The Stock Of Once Mighty OCWEN Is Now 13% of It’s All Time High
In case you missed it, free lance writer, David Dayen, whose work has appeared in the New Republic and Salon, wrote a great piece about Ocwen’s current financial difficulties due to its legal issues in California and New York.
As I’ve written about here on the MFI-Miami website, the servicer was forced to pay a $150 Million settlement in New York and now is facing the threat of losing 6% of its business because it won’t cooperate with an investigation by the state of California.
Is OCWEN Underwater?
David Dayen
Last May, I wrote in Capital & Main about Ocwen, the non-bank mortgage servicing company that abused California homeowners by failing to honor signed agreements, illegally imposing fees and violating state regulations. In fact, when asked, a top-level Ocwen representative had never heard of the state’s groundbreaking consumer protection law, the Homeowner Bill of Rights (HBOR). The mortgage servicing rep said the company had no training for HBOR and no process established to conform to it.
It should come as no surprise, then, that the servicer ignores its responsibilities to state regulators, the same way it ignores rules for dealing with homeowners. The California Department of Business Oversight alleges that Ocwen failed to deliver the agency documents showing Ocwen’s compliance with HBOR, despite 10 separate requests over 18 months, a subpoena and even a judicial order.

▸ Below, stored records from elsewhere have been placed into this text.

O 4.866 6.305 9.96
O 7.785 7.31 9.973
Zn 1.907 0.071 10.355
Zn 6.324 0.246 10.534
O 8.221 1.037 10.53
O 10.024 6.229 10.456
O 2.048 6.944 10.554
Ga 3.089 3.351 10.812
O 9.815 9.486 10.963
In 0.745 5.391 11.204
O 2.994 9.794 11.248
O 2.449 1.752 11.483
In 9.202 2.619 11.702
Zn 7.943 6.305 11.762
Ga 4.505 6.357 11.768
Ga 2.198 8.281 11.833
O 5.293 0.983 12.001
O 3.564 4.683 12.018
O 0.026 3.58 12.166
O 8.231 4.447 12.243
O 6.143 6.887 12.413
Zn 3.673 0.127 12.488
O 10.348 1.015 12.739
Ga 1.094 1.555 12.787
Ga 9.9 9.146 12.824
O 3.543 7.518 12.909
O 8.56 7.862 12.953
O 0.666 8.37 12.981
Ga 6.184 1.783 13.349
O 0.908 5.708 13.281
O 8.025 1.907 13.427
O 2.002 0.05 13.486
Ga 6.8 8.239 13.533
O 5.918 3.602 13.604
Zn 4.049 4.091 13.752
O 6.609 10.036 13.764
Al 7.628 4.125 13.86
Al 0.369 4.156 13.928
O 1.529 2.794 14.015
Al 0.795 7.119 14.281
O 9.711 10.036 14.43
Ga 9.385 0.933 14.482
H 9.881 4.49 14.505
O 7.503 5.729 14.706
Al 3.817 7.578 14.727
O 4.248 5.75 14.946
O 5.554 1.346 15.094
O 5.784 7.664 15.083
O 3.458 9.357 15.087
Al 2.067 10.508 15.136
H 8.241 3.411 15.177
O 2.192 6.95 15.299
O 10.393 7.301 15.316
Al 6.519 10.836 15.304
O 3.425 3.458 15.544
Al 5.906 5.858 15.611
O 10.406 2.062 15.662
Al 8.823 6.503 15.678
Al 1.703 2.637 15.796
O 1.067 4.398 15.76
O 8.077 0.402 15.938
Al 2.67 5.254 15.85
Al 9.996 9.014 15.934
O 2.33 0.997 16.043
O 0.727 9.693 16.024
O 8.317 8.212 16.1
Al 4.913 2.692 16.155
Al 9.531 3.422 16.424
O 5.883 4.171 16.413
O 5.815 9.82 16.527
Al 4.149 9.384 16.742
Al 6.641 8.232 16.777
O 8.969 5.128 16.852
O 4.203 7.69 17.09
O 6.724 6.391 17.19
O 8.005 2.826 17.325
Al 7.299 4.453 17.427
Al 8.004 1.126 17.56
O 2.727 5.357 17.611
O 2.977 10.229 17.625
O 4.442 1.959 17.657
O 1.652 2.628 17.742
Al 1.229 9.652 17.758
Al 2.79 1.053 17.906
O 10.377 3.463 18.125
O 10.306 9.129 18.102
Al 2.996 7.028 18.17
O 1.517 7.984 18.222
Al 1.333 4.386 18.298
O 6.591 0.537 18.399
O 9.49 0.791 18.465
Al 0.024 1.836 18.539
O 0.215 5.736 18.509
O 6.964 8.548 18.507
O 1.021 0.258 18.567
Al 9.573 5.058 18.93
Al 10.87 7.444 18.921
Al 7.351 6.844 18.965
O 9.113 6.868 19.037
O 7.588 4.86 19.122
Al 5.242 1.553 19.227
Al 9.572 10.24 19.352
Al 6.47 10.027 19.478
O 3.493 0.968 19.667
O 4.79 9.37 19.658
O 3.541 6.832 19.815
O 6.065 2.928 20.136
O 1.964 4.285 20.061
O 6.044 6.473 20.126
O 0.571 1.929 20.242
O 8.088 10.126 20.257
Al 1.098 0.178 20.471
Al 6.229 4.725 20.549
O 0.305 7.49 20.647
O 2.207 9.767 20.593
O 5.788 0.48 20.681
O 9.896 4.71 20.654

After imposing two comically low fines of $1,000 each, Commissioner of Business Oversight Jan Lynn Owen made a formal notice of intent to suspend Ocwen’s business license in California for one year. That would mean the company would have to immediately sell the servicing rights to more than 378,000 homes, with a principal balance of $95 billion. Nearly one in six loans Ocwen services are in California.